A bond is type of loan in which the bond issuer owes the bondholder a repayment of the principal amount, in addition to interest. Whereas the principal is usually the final payment from the bond issuer to the holder, the interest on this amount is often a series of payments called the ‘coupon’.
As bonds are generally negotiable securities, they can be bought and sold like stocks in a secondary market, though there are significant differences between the two. Although several bonds list on an exchange, they are primarily traded over-the-counter (OTC) through institutional broker-dealers.
Are bonds a good investment?
Highly-quality bonds are generally considered to be low-risk investments. This means that their interest rates are also often comparatively low. Whereas bonds with comparatively high coupon rates are available, these incur greater risk. Traditionally, investors look to bonds to diversify their portfolio holdings and to hedge against downturns in equity markets.

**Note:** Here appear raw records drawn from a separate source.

Machine-learning estimates for materials that may not exist (not first-principles results)

Ba2CaAlO4F (space group Fmmm, orthorhombic) was studied in ML-DD-RSH-CAM with spin-orbit coupling, where its predicted band gap Eg equals 7.6 eV. Al2Te3 (space group P21/c) was studied in ML-r2SCAN+rVV10, where its average LTC at 300 K excluding isotope scattering, from r2SCAN Boltzmann transport calculations equals 1.6 W/m·K. ML h-BN/Bi(01-12) was studied in ML-r2SCAN+rVV10 with HSE06 band edges (remark: this method failed a lab check), where its ΦBn equals 2.9 eV. Within ML-DFT (r2SCAN), LaPtAgZn2 (space group P4/nmm, tetragonal) is found to have a predicted band gap Eg of 0.0 eV. Ba6YSc(AlO3)6 (space group P4/nmm, tetragonal) was studied in ML-DFT (r2SCAN), where its bulk modulus K equals 123 GPa. Ge3As2Se3 (space group P4/mmm, tetragonal) was studied in ML-r2SCAN+rVV10, where its bulk modulus K equals 62 GPa. Within ML-DFT (r2SCAN), CaGdSc4Ge6 (space group P4/mmm, tetragonal) is found to have a predicted band gap Eg of 0.0 eV. Within ML-DFT (r2SCAN), the (101) facet of Rh4PSn3 (space group Pm, monoclinic) is found to have a surface energy γ of 1.3 J/m2. The (201) facet of Zr2Ga2In (space group P4/mbm, tetragonal) was studied in ML-DFT (r2SCAN), where its work function φ equals 4.3 eV. amorphous Er0.7Al0.3O0.91N0.39 on 4H-SiC was studied in ML-r2SCAN with hybrid band edges (remark: a learned potential made the glass; this method failed a lab check; 4f levels left out), where its conduction band offset (Er0.7Al0.3O0.91N0.39 relative to 4H-SiC) equals 0.0 eV. InGa7P8 (space group F-43m) was studied in ML-DFT (r2SCAN), where its average LTC at 300 K excluding isotope scattering, from r2SCAN Boltzmann transport calculations equals 61 W/m·K. Cs2Tm2Te3S (space group P3m1, trigonal) was studied in ML-r2SCAN+rVV10, where its CBM effective mass equals 0.5 m₀. A dilute S solute in aluminum (space group Fm-3m, cubic) was studied in ML-DFT (r2SCAN), where its solution energy referenced to the solute's elemental chemical potential equals 0.8 eV. NaMgVCl6 (space group P-31c) was studied in ML-hybrid DFT (HSE06), where its predicted band gap Eg equals 2.9 eV. Within ML-r2SCAN+rVV10, Fm-3m Rh(111) on P63/mmc Cd(0001) (remark: this method failed a lab check) is found to have a work of separation of 2.8 J/m2. Within ML-DFT (r2SCAN), YSc5N6 (space group P2_1/c, monoclinic) (temperature: 300) is found to have an average LTC at 300 K excluding isotope scattering, from r2SCAN Boltzmann transport calculations of 12 W/m·K. The (12-32) facet of Mo6Ru3PtN2 (space group R32, rhombohedral) was studied in an ML model of the study of adsorption in HSE06 (starting from r2SCAN's structures), where its E_ads of H2O (HSE06) equals -0.8 eV. Within ML-hybrid DFT (HSE06), melt-quenched amorphous Se62Te22Sb16 (remark: a learned potential made the glass) is found to have a predicted E_gap (excl. tail states) of 1.4 eV. Within ML-r2SCAN+rVV10, melt-quenched amorphous Ge56Se20Te17Sb7 (remark: a learned potential made the glass) is found to have a ΔE_form of 0.0 eV per atom. Within ML-DFT (r2SCAN), Cs2Pb2Pd2O7 (space group P-3m1, trigonal) is found to have an electronic contribution to the dielectric constant from r2SCAN of 4.3. P21/c XeF3(10-1) on I4/mmm Ba4Sb2O(001) was studied in ML-r2SCAN+rVV10 (remark: this method failed a lab check), where its work of separation equals 2.6 J/m2. Within ML-DFT (r2SCAN), the (010) facet of Sb2MoS6 (space group Pca2_1, orthorhombic) is found to have an ionization potential (IP) of 5.9 eV. Within ML-DFT (r2SCAN), Ba in Pd at 750 K is found to have a segregation free energy at grain boundaries (ΔF_seg) of -1.4 eV. ML phosphorene/Tl(0001) was studied in ML-r2SCAN+rVV10, where its unrelaxed work of separation W_sep equals 0.5 J/m2.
Learned estimates of DFT results for real and hypothetical materials (not simulated directly).

LaZrGa4 (P6/mmm) / ML-r²SCAN / reflectance (550 nm): 49.4 %
CuZnV2O7 (C2), at 300 kelvin / ML-r²SCAN / frequency below which heat is carried (50%): 55.3 cm-1
MgPtF6 (P-31c) / ML-r²SCAN / highest phonon frequency: 672 cm-1
cesium tellurite (Cs2TeO3) (C2/m) / ML-r²SCAN / distance to the next valence band: 0.024 eV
Properties predicted by machine learning for known or invented materials.

Task: estimate the ML-DFT-r2SCAN result for Ba4In3Ge [Pmm2, No. 25].
Answer: Poisson ratio 0.252

Q: What does ML-DFT-r2SCAN give for Mo2P9Pd3 [P-3m1]?
A: The Poisson ratio is 0.277.

Q: What does ML-r²SCAN+U give for Sr2La2Fe4S3O9 [R32]?
A: The Poisson ratio is 0.330.

Q: What does ML-DFT-r2SCAN give for NbPdAu2 [Pmmn]?
A: The Poisson ratio is 0.362.

Q: What does ML-DFT-r2SCAN give for BMgAgIn [F-43m, No. 216]?
A: The Poisson ratio is 0.334.

Task: estimate the ML-DFT-r2SCAN result for Sr4Zn3In [I4/mmm, No. 139].
Answer: Poisson ratio 0.229

Task: estimate the ML-DFT-r2SCAN result for YCrAg2Ge2 [P3m1, No. 156].
Answer: Poisson ratio 0.320

Task: estimate the ML-DFT-r2SCAN result for Zr3CuAl3P2 [P-62m].
Answer: Poisson ratio 0.271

Approximate values from a learned model (not calculations)

Ge/SiO0.44N1.04 interface | ML-r2SCAN with hybrid band edges (remark: a learned potential made the glass; this method failed a lab check) | electron barrier: 3.11 eV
Compound & Symmetry & Theory & Remark & Result \\
\hline
RuLa$_{3}$Sr & Pm-3m & ML-r2SCAN & - & total magnetic moment per atom 0.005 μ_B/atom \\
a-Zr$_{0.96}$Hf$_{0.04}$O$_{1.69}$N$_{0.21}$ & - & ML-r²SCAN+rVV10 & a learned potential made the glass & mean nearest-neighbour bond distance 2.142 angstrom \\
SnGa$_{2}$Zn$_{27}$S$_{31}$ & Cmc2$_{1}$ & ML-r²SCAN shifted to the HSE06 gap & - & energy at which direct absorption first reaches 10 per micrometre 3.58 eV \\
CoAs4O12 & C2 & ML-r²SCAN+U shifted to the HSE06 gap & - & optical absorption coefficient for vertical transitions at a wavelength of 589 nm 0.0 per μm \\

ML-r2SCAN predicts that Mg2Cd2B6Te12S in P-1, triclinic has a mean linear thermal expansion at 300 K of 9 ppm/K. ML-r2SCAN predicts that MgAl5Cu5Ni in Pmm2, orthorhombic has a plasma frequency of 5.8 eV.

| compound | symmetry | case | functional | remark | (1+/0) defect level above the top of the valence band [eV] |
|---|---|---|---|---|---|
| germanium disulfide (GeS2) | P2_1/c, monoclinic | As on the Ge site | ML-r2SCAN+rVV10 with HSE06 band edges | further charges may be stable | 1.72 |
| BaSc2Si3Po10 | P2_1/m, monoclinic | Mg on the Sc site | ML-r2SCAN with HSE06 band edges | further charges may be stable | 0.01 |
| Zn2SnSiN4 | Pmn2_1, orthorhombic | Ni on the Zn site | ML-r2SCAN with HSE06 band edges | further charges may be stable | 0.79 |
| Na3AgO2 (sodium silver oxide) | Ibam, orthorhombic | Sr on the Ag site | ML-r2SCAN with HSE06 band edges | further charges may be stable | 2.04 |
| magnesium selenide (MgSe) | P6_3mc, hexagonal | I on the Se site | ML-HSE06 | further charges may be stable | 3.63 |
| NaPbB5O9 | P21/c | Pr on Pb's site | ML-DD-RSH-CAM | further charges may be stable; 4f levels left out | 5.79 |
| Cu2ScRhO4 (copper scandium rhodium oxide) | P-3m1, trigonal | Zr on the Sc site | ML-DD-RSH-CAM | further charges may be stable | 2.76 |
| Ba2SrSb4 | Fdd2 | Cr on Sb's site | ML-DD-RSH-CAM | further charges may be stable | 0.16 |
| Mg2GaSbN4 | Pmn2_1, orthorhombic | Se on the Sb site | ML-r2SCAN with HSE06 band edges | further charges may be stable | 2.44 |
| ZnCdTe2 (zinc cadmium telluride) | R3m, rhombohedral | Te on the Cd site | ML-r2SCAN+rVV10 with HSE06 band edges | further charges may be stable | 0.42 |
| tungsten disulfide (WS2) | P6_3/mmc, hexagonal | F on the S site | ML-HSE06 | further charges may be stable | 0.69 |
| KGaTe3 (potassium gallium telluride) | P2_1/c, monoclinic | Br on the Te site | ML-r2SCAN+rVV10 with HSE06 band edges | further charges may be stable | 0.82 |
| Al4Se3 (aluminum selenide) | Pnnm, orthorhombic | Si on the Al site | ML-r2SCAN with HSE06 band edges | further charges may be stable | 0.96 |
| Sr2Ca5UZn2N8 | P-1, triclinic | Ca on the Zn site | ML-HSE06 | further charges may be stable | 0.30 |
| Tl2CeBiS4 (thallium cerium bismuth sulfide) | P2/m, monoclinic | Sr on the Ce site | ML-DD-RSH-CAM | further charges may be stable | 0.56 |
| Mg2VN3 (magnesium vanadium nitride) | Cmc2_1, orthorhombic | Rh on the vanadium site | ML-DD-RSH-CAM | further charges may be stable | 1.43 |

# Surrogate-model predictions for real and hypothetical materials (not calculations)

Ni with In in solid solution (600 K) | ML-DFT (r2SCAN) | free energy of grain boundary segregation: -0.7 eV
N solute in hcp Co at 550 K | ML-DFT (r2SCAN) | free energy of grain boundary segregation: -0.5 eV
As in Mo at 550 K | ML-DFT (r2SCAN) | free energy of grain boundary segregation: -1.2 eV
Cu with Ge in solid solution (450 K) | ML-DFT (r2SCAN) | free energy of grain boundary segregation: -0.4 eV
C in Ni at 450 K | ML-DFT (r2SCAN) | free energy of grain boundary segregation: -0.8 eV
Pt with F in solid solution (400 K) | ML-DFT (r2SCAN) | free energy of grain boundary segregation: -0.7 eV
Pt with W in solid solution (550 K) | ML-DFT (r2SCAN) | free energy of grain boundary segregation: 0.0 eV
Al with Zr in solid solution (700 K) | ML-DFT (r2SCAN) | free energy of grain boundary segregation: -0.4 eV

| Formula | Space group | Functional | Remark | Result |
|---|---|---|---|---|
| Tm3InO | Pbam, orthorhombic | ML-r²SCAN+rVV10 | - | ΔEf -1.6 eV atom⁻¹ |
| InAs1−xSbx (x = 0.125)/InP1−xSbx (x = 0.5625) heterojunction on a (001) GaSb substrate | - | ML-HSE06+SOC | this method failed a lab check | conduction band offset Ec(InP0.4375Sb0.5625) − Ec(InAs0.875Sb0.125) 0.5 eV |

What's an example of a bond?
An example of a conventional UK government gilt is the ‘1½% Treasury Gilt 2047’. Here, you would receive two equal coupon payments per year, exactly six months apart (unless these dates fall on a non-business day, in which case they roll over to the next business day).
The date of maturity on the bond is 2047, and the coupon rate is 1.5% per year. If you held £1000 nominal of 1½% Treasury Gilt 2047, you would receive two coupon payments of £7.50 each on 22 January and 22 July.
Are bonds guaranteed?
‘Guaranteed bonds’ are bonds whose principal and coupon payments are guaranteed by a third party, such as an insurance company, government or parent corporation. They include corporate and municipal bonds.
Sovereign bonds are guaranteed by the full faith and backing of their respective governments. It is important to note that even guaranteed bonds are subject to numerous risks, including credit risk.
What is the riskiest type of bond?
Bonds with low creditworthiness are the most risky. Generally, corporate bonds are considered to be more risky than those issued by stable governments in well-functioning economies. Corporate bondholders do nonetheless have greater protection than equity holders – in the case of insolvency, bond debt is senior to shareholder claims
What is the safest type of bond?
Bonds with high creditworthiness are the safest. Generally, government bonds are seen as a safer alternative to corporate bonds.
What makes a bond attractive?
The balance between the bond’s credit rating – ie its credit risk level – and its yield to maturity combine to make for an attractive investment opportunity. If the yield to maturity for a given level of risk is greater than the interest for an equivalent risk elsewhere, the bond will be sought after.
Are bonds safe in market crashes?
Government bonds stand to fare better in market crashes than corporate bonds, but the relationship between equity market performance and bonds is complex. If corporations become insolvent due to a market crash, their bondholders could possibly receive back less than the principal. A market crash may well also see a flight of capital into more conservative investments, increasing the demand for government bonds.
Are bonds risk free?
No bond is risk-free. All bonds are subject to interest rate risk, inflation risk and liquidity risk. Whereas government bonds may sometimes be described as risk-free as they are issued by highly creditworthy institutions, even these carry an element of default risk.